The Lakers' roster improved from Scott's first year in Los Angeles to his second, yet the results went in the opposite direction. Does the blame fall solely on Byron for that drop? Of course not. It does, however, mean we can't use roster quality as an excuse for his ineptitude. Analyzing the team as such is too shallow.

The counter is that it's just too easy to use that excuse for Scott: Of course those teams were bad. Even with those teams being terrible and most everyone watching, Byron still managed to coach poorly enough to warrant his firing.

Which brings me to my second point...

How many times since Sunday night (when Scott was Jazzy Jeff'ed by the Lakers) have you heard to phrase: "No-win situation"? Do you really understand how that situation works?

Byron Scott stepped in as the popular former champion, following in the footsteps of one of the least popular head coaches in Lakers history (say what you will about what Mike D'Antoni brought to the table, he wasn't popular by the time he resigned), with glowing references from former teammates and the current superstar and -- and this is the most important part -- he had no expectations. Zero. None.

Now, the immediate response I'm sure I'll get will sound something like: "A Lakers coach facing no expectations? You're crazy."

But really, what did anyone smart expect out of this season? Plenty of Kobe farewell moments, let the kids grow, scratch together 25-30 wins and see what happens. There was some playoff talk before the season, but when the team said so, anyone with an IQ over "present" pretty quickly assumed it was them saying so because they had to, especially in Kobe's final season.

Put another way: You can't hold up poor rosters as a reason for Byron's failure, but then also claim the situation was no-win due to any kind of expectations. Those two excuses are mutually exclusive.

If you're going to say stuff like "no coach in NBA could have won with those rosters", you also have to understand Byron wasn't necessarily expected to. Really, had he more smoothly bridged the gap between Kobe and the kids, both on the court and in the press, the noise surrounding this past week of not knowing what the Lakers might do with Scott would not have been so deafening.

Lastly, and this has been my favorite of the excuses: Kobe. The thinking here is that no coach could have succeeded, given the farewell tour and the need to develop the kids simultaneously. Unlike the two points made above, however, these two priorities are nowhere near mutually exclusive. If anything, properly utilizing Kobe in a system that also highlighted the talents of the young core benefitted everyone. Yet Byron showed no such creativity. 

If anything, expecting Kobe to lift this roster singlehandedly and devising a system hoping he could do so, speaks to the disconnect that existed throughout Scott's tenure between his pipe dreams and reality. Did having to play Bryant for extended stretches while he clanked shot after shot hurt the Lakers' chances of winning?

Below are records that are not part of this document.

1. hexagonal WHfN2 (#187): PBE Debye temperature from elastic constants 536.8 K
2. cubic PbCd3Se4 (#221): PBE Debye temperature from elastic constants 217.1 K
3. monoclinic PtNi2Ti2Si (#11): PET-OMat-S (machine-learned potential) Debye temperature from elastic constants 325.3 K
4. monoclinic ZnHg3S2Te2 (#8): Stillinger-Weber (force field) Debye temperature from elastic constants 180.6 K
5. KRbSn2O3 (R-3m): PBEsol Debye temperature from elastic constants 261.4 K
6. cubic RuCo3Al4 (#229): PET-MAD-S 1.6 (machine-learned potential) Debye temperature from elastic constants 657.9 K
7. tetragonal SrLi4N2 (#141): WC Debye temperature from elastic constants 496.3 K
8. BeCd2SSe2 (Imm2): PBE Debye temperature from elastic constants 250.2 K
9. hexagonal Y4SbAsS3 (#187): SevenNet-l3i5 (machine-learned potential) Debye temperature from elastic constants 227.4 K
10. monoclinic ordered In0.5Ga0.5P (#8): GFN1-xTB (tight binding) Debye temperature from elastic constants 323.4 K
11. Ba2CoCuO6 (P-3m1): SevenNet-0 (machine-learned potential) Debye temperature from elastic constants 262.2 K
12. monoclinic Cd2Hg3SeTe4 (#8): Stillinger-Weber (force field) Debye temperature from elastic constants 162.8 K
13. cubic Al8NiCo3Fe4 (#221): PBE Debye temperature from elastic constants 653.7 K
14. triclinic SnGeSi2O8 (#1): rigid-ion Morse (force field) Debye temperature from elastic constants 277.1 K
15. In3AlN4 (Pm): PET-OMAD-S (machine-learned potential) Debye temperature from elastic constants 435.7 K
16. tetragonal ZnPtY (#107): PBEsol Debye temperature from elastic constants 214.0 K
17. monoclinic Ga2Te2S (#9): PBE Debye temperature from elastic constants 180.8 K
18. ScGaO3 (C2/m): MACE-MPA-0 (machine-learned potential) Debye temperature from elastic constants 565.7 K
19. cubic RuMo3 (#225): PBE Debye temperature from elastic constants 382.8 K
20. cubic ordered CdTe0.25Se0.75 (#215): revPBE+D3(BJ) Debye temperature from elastic constants 149.2 K
21. tetragonal Zn2SO (#115): PBEsol+D3 Debye temperature from elastic constants 359.5 K
22. HfGeO4 (Pc): MACE-MPA-0+D3(BJ) (machine-learned potential) Debye temperature from elastic constants 485.8 K
23. TiBiScRuO6 (R3): SevenNet-l3i5 (machine-learned potential) Debye temperature from elastic constants 313.4 K
24. orthorhombic GaIn3P2Sb2 (#42): PBEsol (remark: doubtful) Debye temperature from elastic constants 245.9 K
{"compound": "hexagonal RaIn2P2", "space_group": "No. 194", "system": "neutral indium interstitial, 30-atom simulation cell", "method": "HSEsol", "computed occupied-unoccupied gap [eV]": 0.000}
Simulation summary

Task: estimate the ωB97X-D3(BJ) result for the pre-reactive complex for gas-phase ligand exchange between IrF₆ and AlH(CH₃)₂ to form IrHF₅ and Al(CH₃)₂F (multiplicity = 4).
Answer: Al-F bond distance (bond that forms during the reaction) 1.88 Å and Al–F Mayer BO (bond made in the reaction) 0.54

Q: What does ωB97X-D3(BJ) give for an intermediate of the gas-phase ligand exchange AlF3 + Al(CH3)3 → Al(CH3)F2 + Al(CH3)2F (singlet, with both the old and the new bonds)?
A: The Al-F bond distance (bond that forms during the reaction) is 1.84 Å and the Al–F Mayer BO (bond made in the reaction) is 0.53.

Of course, but what about the farewell tour said that absolutely needed to take place?

The top priority in such a farewell tour is that the player for whom the tour is being held makes it through the year healthy, not that he needed to play 30-plus minutes per game or get up some asinine number of shot attempts. One could even argue that a farewell tour featuring the kids more often, in the hopes of passing the torch publicly to a certain extent from Kobe to that young trio, would have been better-received nationally. Instead, Byron took any and every opportunity to dump on the kids publicly, future distancing them from the all-timer they're tasked with following.

The Lakers made the right call in firing Byron. It was probably pretty easy to do so, all things considered. What would have been much tougher to explain would have been keeping him around. So, instead of trying to paint a picture in which Byron was some victim tasked with the impossible, why not see this for what it was: An unmitigated disaster in which not even the lowest expectations any Lakers coach has ever dealt with were not met.